Our attention is directed especially to parts of the testimony given by Mrs. A. T. Willis, which it is contended refers to “projects” at which such persons as Phillips worked. It is true the witness was asked this question: “When the (work) card was issued did you direct .them where to go?” She answered: “The RFC did that through these projects they worked on.” However, counsel apparently took issue with the witness by reminding her that there were no “projects” at that time, and the witness countered with a question of her own, by asking counsel, “Wouldn’t that be called a project?” Her inquiry evidently referred to the transaction she had had with the applicant and her recommendation to RFC that a man was able to work and RFC issued the work card, entitling the applicant to compensation if he should find work with either of the agencies recommended by the federal government. The materiality of that part of the testimony is made applicable to what we, have said in the opinion in regard to “projects” sponsored by federal agencies.

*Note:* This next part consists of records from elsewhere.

Estimated by a model fitted to DFT

ML-r²SCAN+rVV10 gives RbCaF3 (110) (Pm-3m) covered by SnO2 (110) (P42/mnm) a work of separation of 1.14 J/m².

ML-r²SCAN+rVV10 predicts that Ni3Sn4 (001) (C2/m) covered by In (110) (I4/mmm) has a work of separation of 1.5 J/m².

ML-r²SCAN+rVV10 gives Pmc21 AlGaN2(010) [wurtzite (10-10)] on Immm Li2PdO2(011) a work of separation of 1.93 J/m².

ML-r²SCAN+rVV10 gives KCl (110) (Fm-3m) covered by Sc3InN (111) (Pm-3m) (remark: this method failed a lab check: work of separation) a work of separation of 0.82 J/m².

ML-r²SCAN+rVV10 predicts that Nb3Te (111) (Pm-3n) covered by Sb2Te (0001) (P-3m1) has a work of separation of 2.39 J/m².

ML-r²SCAN+rVV10 predicts that CsH (100) (Fm-3m) covered by CaF2 (111) (Fm-3m) has a work of separation of 0.26 J/m².

ML-r²SCAN+rVV10 predicts that Ba2NF (0001) (R-3m) covered by V3Sb (111) (Pm-3n) (remark: this method failed a lab check: work of separation) has a work of separation of 1.36 J/m².

ML-r²SCAN+rVV10 predicts that HgCdO2 (010) (C2/m) covered by W (100) (Im-3m) (remark: this method failed a lab check: work of separation) has a work of separation of 3.8 J/m².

Surrogate-model predictions

## Ti2AlC(0001)/TiB(001) stack
surrogate r2SCAN+rVV10 results
interface separation energy: 4.37 J m⁻²

## Ta2B(101)/PbBr2(001) stack
surrogate r2SCAN+rVV10 results
remark: this method failed a lab check: work of separation
interface separation energy: 1.72 J m⁻²

## HgIn(10-14)/La2O2S(0001) stack
surrogate r2SCAN+rVV10 results
remark: this method failed a lab check: work of separation
interface separation energy: 0.58 J m⁻²

## LuIr2(110)/Si2N2O(100) stack
surrogate r2SCAN+rVV10 results
remark: this method failed a lab check: work of separation
interface separation energy: 3.29 J m⁻²

## TiGe2(111)/Pd(111) stack
surrogate r2SCAN+rVV10 results
interface separation energy: 3.34 J m⁻²

## P4/mbm Hf3Si2(110) on Fddd RuGa2(111)
surrogate r2SCAN+rVV10 results
remark: this method failed a lab check: work of separation
interface separation energy: 3.57 J m⁻²

## GeSb2Te4(0001)/RbLaS2(0001) stack
surrogate r2SCAN+rVV10 results
interface separation energy: 0.25 J m⁻²

## SrPd2(110)/ZrMo2(110) stack
surrogate r2SCAN+rVV10 results
interface separation energy: 4.04 J m⁻²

Estimated by a model fitted to DFT

Formula, Case, Method, Binding energy (positive if they attract) (Fermi level at mid-gap) [eV]
3C-SiC, phosphorus–tungsten defect pair (P_Si–W_Si), ML-estimated hybrid DFT (HSE06), -0.54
Estimates for ideal, clean interfaces

estimated r2SCAN+rVV10 gives R-3m MgAl2Se4 (0001)/P3121 aluminum arsenate (0001) a work of separation of 0.3 J/m². estimated r2SCAN+rVV10 gives Pmmn Cu3Al (100)/Cmce gallium (100) a work of separation of 2.3 J/m². estimated r2SCAN+rVV10 gives Fm-3m Au(111) on P-4m2 InGaSb2(100) [zincblende (110)] (remark: this method failed a lab check: work of separation) a work of separation of 1.3 J/m². estimated r2SCAN+rVV10 gives I-43m Pd16S7 (110)/F-43m ZrCoBi (110) (remark: this method failed a lab check: work of separation) a work of separation of 2.8 J/m². estimated r2SCAN+rVV10 gives Pbcn calcium metaniobate (010)/Pnnm osmium diphosphide (010) a work of separation of 0.8 J/m². estimated r2SCAN+rVV10 gives F-43m aluminum phosphide (110)/R-3m NaHoS2 (10-14) a work of separation of 0.8 J/m². estimated r2SCAN+rVV10 predicts that P63/mmc Hf3Al3C5 (0001)/Pm-3m polonium (100) has a work of separation of 2.1 J/m². estimated r2SCAN+rVV10 gives Sr-terminated strontium stannate (010) (orthorhombic perovskite structure) with a copper (111) overlayer (remark: this method failed a lab check: a work of adhesion's change between two substrates) a work of separation of 1.1 J/m².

This document contains no calculations or measurements, only machine-learned estimates of what each named method would give. Some random noise has been added.

For a system consisting of GaP (F-43m) containing the H_P substitutional defect and the Ti_i defect as nearest neighbours, the estimated HSE06 defect-pair binding energy (all species neutral, positive for attraction) is about 2.7 eV.
For the binding energy (separated minus paired, all defects neutral) for substitutional Cl paired with one Zr atom in place of a host Si atom at nearest-neighbour distance in silicon, the estimated HSE06 value is 2.5 eV.
We report the estimated HSE06 defect binding energy (pair and separate parts all uncharged, positive means bound) for Ti at a site normally held by Si adjacent to Zr substituting for Si in Si as 2.24 eV.
Here the pairing energy (isolated neutral defects minus neutral pair, positive if bound) for an interstitial Nb atom directly beside interstitial Co in bulk 2H-MoS2 is given by estimated HSE06 as 1.37 eV.

Estimates for ideal, clean interfaces

ML-predicted r2SCAN+rVV10 gives Pb(001) on MgO(001) (rock salt structure) (remark: this method failed a lab check: a work of adhesion's change between two substrates) an ideal work of separation (W<sub>sep</sub>) of 0.38 J/m^2.
ML-predicted r2SCAN+rVV10 predicts that a V<sub>3</sub>Sn(110)/ZrTe(10-11) junction has a separation work of 3.3 J/m^2.
ML-predicted r2SCAN+rVV10 predicts that a NiSi(111)/Pd<sub>2</sub>B(010) junction has a separation work of 3.22 J/m^2.
ML-predicted r2SCAN+rVV10 predicts that Nb(110) on FeSi-type CoSi(001) (remark: this method has passed no lab check, and failed one on pairs that react) has an ideal work of separation (W<sub>sep</sub>) of 4.34 J/m^2.
ML-predicted r2SCAN+rVV10 predicts that La(111) on Nb-terminated aluminium diboride-type NbB<sub>2</sub>(0001) (remark: this method has passed no lab check, and failed one on pairs that react) has an ideal work of separation (W<sub>sep</sub>) of 3.07 J/m^2.
ML-predicted r2SCAN+rVV10 gives an Au(110)/Al(110) junction a separation work of 3.25 J/m^2.
ML-predicted r2SCAN+rVV10 gives a Ho(10-11)/Ti<sub>2</sub>AlC(0001) junction a separation work of 3.06 J/m^2.
ML-predicted r2SCAN+rVV10 predicts that a BaZnO<sub>2</sub>(01-12)/monoclinic Ga<sub>2</sub>O<sub>3</sub>(100) junction has a separation work of 1.38 J/m^2.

Estimated by a model fitted to DFT

Calculations on tetragonal CoSn2(100) on CrB-type TaB(010) with ML-estimated r²SCAN+rVV10 yield a work of separation per unit area of 3.33 J/m2.

Calculations on hexagonal Mg(10-10) on tetragonal CuBSe2(101) with ML-estimated r²SCAN+rVV10 (remark: this method failed a lab check: work of separation) yield a work of separation per unit area of 1.15 J/m2.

Calculated results with some random noise added

| Compound | Symmetry | System | Functional | Remark | Result |
|---|---|---|---|---|---|
| 4H-SiC | - | Ga on Si's site next to O on C's site | approximate HSE06 | - | binding energy associated with Ga_Si(-1) + O_C(+1) → Ga_Si–O_C(0) 1.04 eV |
| diamond cubic Si | - | Se on Si's site next to interstitial H | approximate HSE06 | - | charge-conserving binding energy for Se_Si(0) + H_i(+1) → Se_Si–H_i(+1) 1.59 eV |
| wurtzite GaN | P63mc | H_i interstitial beside carbon on the gallium site | approximate HSE06 | - | pair binding energy (C_Ga(+1) + H_i(+1) → C_Ga–H_i(+2)) 2 eV |
| HfO2 | Pca21 | Ta_Hf-Y_Hf pair | approximate HSE06 | some electrons of Ta_Hf–Y_Hf(-6) may be the host's own; Ta_Hf–Y_Hf(-6) may not be converged; some electrons of Ta_Hf(-5) may be the host's own; Ta_Hf(-5) may not be converged | binding energy at E_F = the conduction band's bottom -0.31 eV |
| zinc-blende GaAs | - | first-neighbour pair formed by N occupying one As site and the As monovacancy | approximate HSE06 | N_As–v_As can rearrange into a lower defect; v_As can rearrange into a lower defect | equilibrium binding energy at the valence band's top 0.48 eV |
| α-Al2O3 | - | one Hf atom in place of a host Al atom with the Al monovacancy as its nearest neighbour | approximate HSE06 | v_Al can rearrange into a lower defect | binding energy (positive if they attract) (Hf_Al(+1) + v_Al(0) → Hf_Al–v_Al(+1)) 0.87 eV |
| Hf0.5Zr0.5O2 in hafnia's polar orthorhombic form, with Hf and Zr in alternate (001) planes | - | substitutional Ga on the Hf site and the O monovacancy on neighbouring sites | approximate HSE06 | - | binding energy (attraction positive) for Ga_Hf(-1) + v_O(-1) → Ga_Hf–v_O(-2) 0.76 eV |
| β-Ga2O3 | C2/m | 1NN complex of an interstitial Li atom with Be occupying one Ga site | approximate HSE06 | - | binding energy (positive if they attract) (Fermi level at the host's own trapped hole's level) -0.27 eV |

Machine-learning estimates, not calculations

ML-r2SCAN+rVV10 predicts that Fd-3m ZnCr2O4(100) on Pnma NdScO3(101) has a work of separation per unit area of 2.83 J/m^2.

ML-r2SCAN+rVV10 predicts that R-3m KTbS2(10-14) on Pnma LaScO3(001) has a work of separation per unit area of 0.86 J/m^2.

ML-r2SCAN+rVV10 predicts that Pm-3m MgPd(100) on C2/m Al2O3(100) (remark: this method failed a lab check: work of separation) has a work of separation per unit area of 0.8 J/m^2.

ML-r2SCAN+rVV10 predicts that SrGa4 (112) covered by SrNbO3 (010) has a work of separation per unit area of 1.46 J/m^2.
Estimated by a model fitted to DFT

Task: estimate the ML-r2SCAN+rVV10 result for I4/mmm La2BiO2(101) on F-43m GaP(100) (remark: this method failed a lab check: work of separation).
Answer: work of separation per unit area 1.1 J m-2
Approximate values: calculated results with some random noise added.

For a Fe₃Ni gate on HfO₂ (remark: a learned potential made the glass), the approximate r²SCAN work of separation W_sep without relaxation is 1.9 J/m^2.
What does approximate r2SCAN+rVV10 give for the ideal work of separation (unrelaxed) of Pt(100)/1L-MoSe₂? about 1.46 J/m^2.
Method: approximate r²SCAN; property: work of separation W_sep without relaxation; structure: a crystalline Ti₃ZrC₄ gate on ZrO₂, with 4.5 O/nm² at the interface (remark: a learned potential made the glass); value: 4.08 J/m^2.
Method: approximate r2SCAN+rVV10; property: ideal work of separation (unrelaxed); structure: Ir(110)/1L-TiS₃ (remark: the sheet didn't stay whole); value: about 2.80 J/m^2.
Evaluating the ideal work of separation (unrelaxed) for Ag(100)/1L-MoTe₂ with approximate r2SCAN+rVV10 gives about 0.64 J/m^2.
We report the approximate r2SCAN+rVV10 ideal work of separation (unrelaxed) for Zr(0001)/1L-MoTe₂ as about 1.4 J/m^2.
The work of separation W_sep without relaxation that approximate r²SCAN assigns to a crystalline Ti gate on Al₂O₃, with 4.5 O/nm² at the interface (remark: a learned potential made the glass) is 3.00 J/m^2.
The approximate r2SCAN+rVV10 result for the ideal work of separation (unrelaxed) of Sn(101)/1L-SnS₂ is 0.03 J/m^2.
Checked the approximate r²SCAN work of separation W_sep without relaxation for a crystalline TiVC₂ gate on ZrO₂, with 7 O/nm² at the interface (remark: a learned potential made the glass) and got about 2.79 J/m^2.
Density functional theory with approximate r²SCAN puts the work of separation W_sep without relaxation for crystalline AgCd on amorphous HfSiO4 (remark: a learned potential made the glass) at about 0.34 J/m^2.
With exchange and correlation described by approximate r2SCAN+rVV10, the ideal work of separation (unrelaxed) for monolayer h-BN on TaC(100) is about 0.08 J/m^2.
For the work of separation W_sep without relaxation for Y3Ga on amorphous HfO2 (remark: a learned potential made the glass), the approximate r²SCAN value is about 3.8 J/m^2.
The ideal work of separation (unrelaxed) that approximate r2SCAN+rVV10 assigns to RuAl(110)/1L-MoSSe (Se side down) is 1.1 J/m^2.
Density functional theory with approximate r²SCAN puts the work of separation W_sep without relaxation for a MnTa gate on SiO₂ (remark: a learned potential made the glass) at about 2.82 J/m^2.
Q: What is the approximate r2SCAN+rVV10 ideal work of separation (unrelaxed) for Os(0001)/1L-GaTe? A: about 1.21 J/m^2.
The entry for monolayer SnS on Pt(111) (remark: the sheet didn't stay whole) records the approximate r2SCAN+rVV10 ideal work of separation (unrelaxed) as about 1.9 J/m^2.
In the approximate r²SCAN description of a largely disordered Ca₃Ba gate on HfO₂, with 2 O/nm² at the interface (remark: a learned potential made the glass), the work of separation W_sep without relaxation is about 3.09 J/m^2.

To construe those parts of Mrs. Willis’ testimony above mentioned, in their most favorable light, in support of appellant’s contention, as compared to other testimony given by her and referred to in the opinion, only a fact question would arise, and this was to be passed upon by the court sitting in lieu of a jury. New St. Anthony Hotel Co. v. Pryor, Tex.Civ.App., 132 S.W.2d 620, writ refused. The judgment entered was against appellant, and this was equivalent to a finding of fact by the court against the contention of appellant in the respect complained of. ■
In the motion, appellant attempts to quote a paragraph from near the middle of the original opinion, which begins with these words: “Phillips sued the city for the damages sustained and recovered judgment”, etc., and insisted that what we said has no bearing on the case and has added: “As we see it, the above quotation from the opinion of this court is merely a criticism of the lawyers who tried the Phillips case.”
First of all, we desire to say that such a motive imputed to us certainly cannot be drawn from the language used, and further, that such an idea did not enter the mind of any member of the court; we each hold counsel in the highest esteem, both in ability and integrity.
Again we have studied the paragraph complained of, and with our attention drawn to it by the motion, we cannot see how the language used could be so construed. In a general sense, any time a court differs with counsel it could be said that it is a reflection upon, or criticism of, counsel’s views, but certainly no such motive should be imputed to a court.
In the next place, the manner in which our opinion is attempted to be quoted in the motion, the expression used by us relating to the “guest statute”, would be meaningless, or at least would be the reverse of what we conceive to be the law. However, we know that counsel did not purposely misquote what we said in the opinion. We said, “If Phillips was not an employee”, etc., whereas we are quoted as having said, “If Phillips was an employee”, and so on.
As we view the case, it was very essential that we refer to the former case as we did. Appellant’s caúse of action was dependent upon that case; it plead it as ground of recovery upon the insurance policy. The appellee cited the opinion by this court as an authority on one point, but we did not think it supported the contention made and therefore did not comment thereon.
*180Our reference in the opinion to what is commonly known as the “guest statute”, was prompted solely by the thought that if Phillips when injured was not an employee, he was a gratuitous guest of the driver of the city’s truck. The case was tried upon the theory that he was an employee, hence nobody contended that he was simply a guest.
From the record in this case, it is apparent that counsel for. appellant feels that counsel for appellee, in the instant case, so conducted the original case of City of Wichita Falls v. Phillips, supra, as to make a defense to the present case. Whether or not there was a joint and cooperative participation in the original case by counsel for the city and that of the insurance company was determined by the court against appellant. Under the evidence in the case, that. finding is binding on us.
These conclusions have been written for the purpose of assuring counsel that no reflection upon or criticism of them was intended by the court. We are yet unable to perceive how our language could be so construed.
We think the disposition made of the appeal in the original opinion is correct, and with the above explanations, the motion is overruled.